Dictionary-encoded enums
Enums can be dictionary-encoded for memory-efficient string or binary representation:
protarrow.ProtarrowConfig(
enum_type=pa.dictionary(pa.int32(), pa.string()),
)
Dictionary-encoded enums with pa.large_string() or pa.large_binary() values are not currently
supported due to a limitation in PyArrow that
prevents creating DictionaryArray with large string or large binary value types.
Other types
| Proto | Pyarrow | Note |
|---|---|---|
| repeated | list_/large_list | Configurable |
| map | map_ | |
| google.protobuf.BoolValue | bool_ | |
| google.protobuf.BytesValue | binary/large_binary | Configurable |
| google.protobuf.DoubleValue | float64 | |
| google.protobuf.Empty | struct([]) | |
| google.protobuf.Int32Value | int32 | |
| google.protobuf.Int64Value | int64 | |
| google.protobuf.StringValue | string/large_string | Configurable |
| google.protobuf.Timestamp | timestamp("ns", "UTC") | Unit and timezone are configurable |
| google.protobuf.UInt32Value | uint32 | |
| google.protobuf.UInt64Value | uint64 | |
| google.type.Date | date32() | |
| google.type.TimeOfDay | time64/time32 | Unit and type are configurable |
| google.type.Duration | duration("ns") | Unit is configurable |
protarrow.ProtarrowConfig(
list_array_type=pa.LargeListArray,
timestamp_type=pa.timestamp("s", "UTC"),
time_of_day_type=pa.time32("s"),
duration_type=pa.duration("s"),
)
Date range limitation
google.type.Date is converted through Python's datetime.date, which only supports dates from
0001-01-01 to 9999-12-31. Proto Date values outside this range (e.g. Date(year=0, month=0, day=0))

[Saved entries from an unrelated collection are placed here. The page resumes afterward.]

First-principles data

r²SCAN+rVV10 predicts that CsGaSbH in P3m1, #156 has an atomic volume of 28 Å³/atom.

r²SCAN gives MgZn4Al in F-43m an atomic volume of 16 Å³/atom.

r²SCAN gives the indium tin sulfide In<sub>2</sub>SnS<sub>4</sub> in Cmcm, #63 an atomic volume of 22 Å³/atom.

r²SCAN gives thorium heptaphosphide (ThP<sub>7</sub>) in P2<sub>1</sub>2<sub>1</sub>2<sub>1</sub>, #19 an atomic volume of 19 Å³/atom.

r²SCAN predicts that Y<sub>5</sub>MgIn<sub>3</sub> intermetallic in P6<sub>3</sub>/mcm, #193 has an atomic volume of 28 Å³/atom.

r²SCAN+U predicts that the cesium copper gold fluoride Cs<sub>2</sub>CuAuF<sub>8</sub> in Immm, #71 has an atomic volume of 18 Å³/atom.

r²SCAN gives FeCuGe4 in I4/mcm an atomic volume of 15 Å³/atom.

r²SCAN gives Sn<sub>3</sub>W(PO<sub>4</sub>)<sub>6</sub> in R3, #146 an atomic volume of 14 Å³/atom.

LaNpN3 (space group Imma) | r2SCAN | size of the spin moment per neptunium atom with spin-orbit interaction included 1.12 μ_B
Sr2MnPt4Si3 (space group P-4m2) | r2SCAN | size of the spin moment per manganese atom with spin-orbit interaction included 3.88 μ_B
Fr2OsBrClF4 (space group Fmm2) | r2SCAN | size of the spin moment per osmium atom with spin-orbit interaction included 0.93 μ_B
HgOsCl5 (space group P-1) | r2SCAN+rVV10 | size of the spin moment per osmium atom with spin-orbit interaction included 0.13 μ_B | net spin moment μS from a spin-orbit calculation 0.24 μB per formula unit
FeInIrO6 (space group P-31c) | r2SCAN+U | size of the spin moment per iron atom with spin-orbit interaction included 4.01 μ_B | size of the spin moment per iridium atom with spin-orbit interaction included 0.90 μ_B
Rb4HgF7 (space group C2/m) | r2SCAN | size of the spin moment per mercury atom with spin-orbit interaction included 0.32 μ_B
ScNiIrAl (space group F-43m) | r2SCAN | size of the spin moment per nickel atom with spin-orbit interaction included 0.32 μ_B | net spin moment μS from a spin-orbit calculation 0.36 μB per formula unit
CeCuSn (space group P63/mmc) | r2SCAN | size of the spin moment per cerium atom with spin-orbit interaction included 1.00 μ_B | net spin moment μS from a spin-orbit calculation 1.03 μB per formula unit
K3HgNp2O9 (space group P-3m1) | r2SCAN | size of the spin moment per neptunium atom with spin-orbit interaction included 0.47 μ_B
K3TlCu2F9 (space group C2) | r2SCAN+U | size of the spin moment per thallium atom with spin-orbit interaction included 0.16 μ_B | size of the spin moment per copper atom with spin-orbit interaction included 0.73 μ_B
Hf4CoSi (space group I422) | r2SCAN | size of the spin moment per cobalt atom with spin-orbit interaction included 1.18 μ_B
Tl2CuCrBr6 (space group Fm-3m) | r2SCAN+U+rVV10 | size of the spin moment per chromium atom with spin-orbit interaction included 3.10 μ_B
Ti2TaZn6 (space group P6/mmm) | r2SCAN | size of the spin moment per titanium atom with spin-orbit interaction included 0.44 μ_B
KNaWF6 (space group P-31c) | r2SCAN+U | size of the spin moment per tungsten atom with spin-orbit interaction included 0.92 μ_B | net spin moment μS from a spin-orbit calculation 1.92 μB per formula unit
Ba2USe2S2 (space group I4/mmm) | r2SCAN+rVV10 | size of the spin moment per uranium atom with spin-orbit interaction included 1.66 μ_B | net spin moment μS from a spin-orbit calculation 1.85 μB per formula unit
FePdPtZn (space group I-4m2) | r2SCAN | size of the spin moment per iron atom with spin-orbit interaction included 3.41 μ_B | size of the spin moment per palladium atom with spin-orbit interaction included 0.24 μ_B | size of the spin moment per platinum atom with spin-orbit interaction included 0.29 μ_B | net spin moment μS from a spin-orbit calculation 3.84 μB per formula unit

Zr3CuAl3Sn2 in P-62m by PET-MAD-S 1.6 (machine-learned potential) => bulk modulus 105 GPa
Freon 13 (CClF3) in Cmc21, #36 by rVV10 (remark: without LO-TO splitting) => highest zone-center phonon frequency 1080 cm-1
AlGa2N2P in Imm2, #44 by WC => formation energy -0.51 eV/atom
AlBa3O in Pm-3m, #221 by rMS-RPBEl => volume 33.6 Å³/atom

Calculated properties

compound & symmetry & system & theory & remark & result \\
\hline
Sc2TiS4 & Cmmm & - & PBEsol & - & ΔE_f -1.86 eV per atom \\
Mg2PbGePAs3 & P1 & - & HISS & without LO-TO splitting & highest Γ-point phonon frequency 373 cm⁻¹ \\
SrNiZnAl2 & I4mm & on the lattice of SrPtZnAl2 & HSEsol & - & density of states N(E) averaged over approximately E_F ± 0.2 eV 0.479 states/eV per atom \\
PdPt2TeS4Se & P1 & - & r2SCAN+D3(BJ) & - & a-axis length 6.234 Å; cell parameter along the b axis 6.235 Å; c-axis lattice parameter 6.251 Å; crystal density 7.843 g cm⁻³; average nearest-neighbor distance 2.432 Å \\
MgCdZn2Se2S2 & C2 & - & vdW-DF2 & - & electron band mass 0.12 m₀ \\
Li2Ga2STe3 & C2 & - & r2SCAN & without LO-TO splitting & highest Γ-point phonon frequency 356 cm⁻¹ \\
HfNbMo2N4 & P3m1 & - & vdW-DF3-opt1 & - & calculated bandgap energy 0.00 eV \\
Ga2Te3 (gallium(III) telluride) & I41md & +0.75% biaxial strain in the (001) plane & optPBE-vdW & - & strain energy 0.603 meV per atom; mean in-plane stress σ_∥ (positive = tensile) 0.390 GPa \\
Ba3CaFe2Se9 & P3m1 & - & HISS & not the ground state & net magnetic moment μ 0.02 μB per atom \\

cannot be represented as datetime.date. These values are stored using a special sentinel value and
will round-trip back as Date(year=0, month=0, day=0) regardless of the original month and day.
Nullability
By default, nullability follows the convention imposed by protobuf:
- Primitive field, list, map, list value, map key and map value are non-nullable.

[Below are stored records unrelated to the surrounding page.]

Ga2LuAlO6 in R3, rhombohedral, uniaxial strain ε = +2% along [0001] by r2SCAN meta-GGA → electron effective mass 0.32 electron masses
cotunnite hafnium dioxide in Pnma, orthorhombic, -2% (010) biaxial strain by DFT (PBE) → volume 10 Å³ per atom; vs experimental value: unstrained HfO2 (P21/c): volume 11.53 Å³/atom (diffraction)
NiFePBr, sheet, in-plane uniaxial ε = +0.8%, ⊥ shortest lattice translation by DFT (PBEsol) → density of states within about 0.2 eV of the Fermi level 0.632 states/eV per atom, energy relative to the unstrained cell 0.443 meV/atom, uniaxial stress, positive in tension 0.506 N/m
Ba2ZrHfO6 in Fm-3m, cubic by rev-vdW-DF2 (remark: doubtful) → hole mass (harmonic mean over directions) 1.145 m_e
Ag5Ti2F13 in C2/m, monoclinic by DFT (PBE) → volume 14 Å³ per atom
Ge5SiN8 in Pm, +2.25% uniaxial strain along [010], other dimensions held by HSE06@PBE → computed band gap 3.4 eV
CdZn3S3Te in P3m1 by PET-OMAD-S (machine-learned potential) → volume 23 Å³ per atom
MoN in P63/mmc by PET-OMAD-S (machine-learned potential) (remark: without LO-TO splitting) → highest zone-center phonon 618 cm⁻¹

DFT results

Q: What does r²SCAN give for a neutral vacant Sn site in Cd$_{2}$SnGeAs$_{4}$ in I$\bar{4}$2m (32 atoms per supercell)?
A: The mean radial shift ⟨Δr⟩ of the defect's first neighbours (negative if inward) is -0.411 Å and the max. displacement of host atoms is 0.453 Å.

Q: What does r²SCAN give for a neutral In-on-Ga antisite defect (site 2 of 3) in In$_{3}$Ga$_{3}$As$_{4}$Sb$_{2}$ in Pm (24 atoms per supercell)?
A: The mean radial shift ⟨Δr⟩ of the defect's first neighbours (negative if inward) is 0.115 Å and the max. displacement of host atoms is 0.135 Å.

Task: estimate the r²SCAN result for a neutral Te vacancy (site 1 of 3) in Cd4STe3 in R3m (32-atom cell).
Answer: mean radial shift ⟨Δr⟩ of the defect's first neighbours (negative if inward) -0.359 Å and max. displacement of host atoms 1.049 Å

Task: estimate the r²SCAN result for a neutral vacant Hf site in HfWN in P3m1 (27 atoms per supercell).
Answer: mean radial shift ⟨Δr⟩ of the defect's first neighbours (negative if inward) -0.013 Å and max. displacement of host atoms 0.066 Å

Task: estimate the r²SCAN result for a neutral Lu vacancy (site 4 of 4) in Sr3Lu4O9 in R3 (32-atom cell).
Answer: mean radial shift ⟨Δr⟩ of the defect's first neighbours (negative if inward) 0.273 Å and max. displacement of host atoms 1.081 Å

Q: What does r²SCAN give for a neutral vacant As site (site 1 of 2) in Sc$_{4}$As$_{2}$SeS in P2/m (32 atoms per supercell)?
A: The mean radial shift ⟨Δr⟩ of the defect's first neighbours (negative if inward) is 0.104 Å and the max. displacement of host atoms is 0.125 Å.

Q: What does r²SCAN give for a neutral vacant B site in MgRh$_{2}$PtB in P4/mmm (30 atoms per supercell)?
A: The mean radial shift ⟨Δr⟩ of the defect's first neighbours (negative if inward) is -0.098 Å and the max. displacement of host atoms is 0.190 Å.

Q: What does HSE06 give for a neutral vacant Te site (site 2 of 3) in ordered CdS$_{0.5}$Te$_{0.5}$ in P3m1 (36 atoms per supercell)?
A: The mean radial shift ⟨Δr⟩ of the defect's first neighbours (negative if inward) is -0.311 Å and the max. displacement of host atoms is 0.728 Å.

- Non-repeated messages and
optionalare the only nullable fields.
Some of this can be configured:
protarrow.ProtarrowConfig(
list_nullable=True,
map_nullable=True,
list_value_nullable=True,
map_value_nullable=True,
)
Map/List values fields names
You can also customize the name of the pa.list_ and pa.map_ items names.
This doesn't semantically change the schema of the table, but may change its string representation.
protarrow.ProtarrowConfig(
list_value_name="array",
map_value_name="map_value",
)
For example this will change a repated int32 field's arrow type from ListType(list<item: int32>) to ListType(list<array: int32>).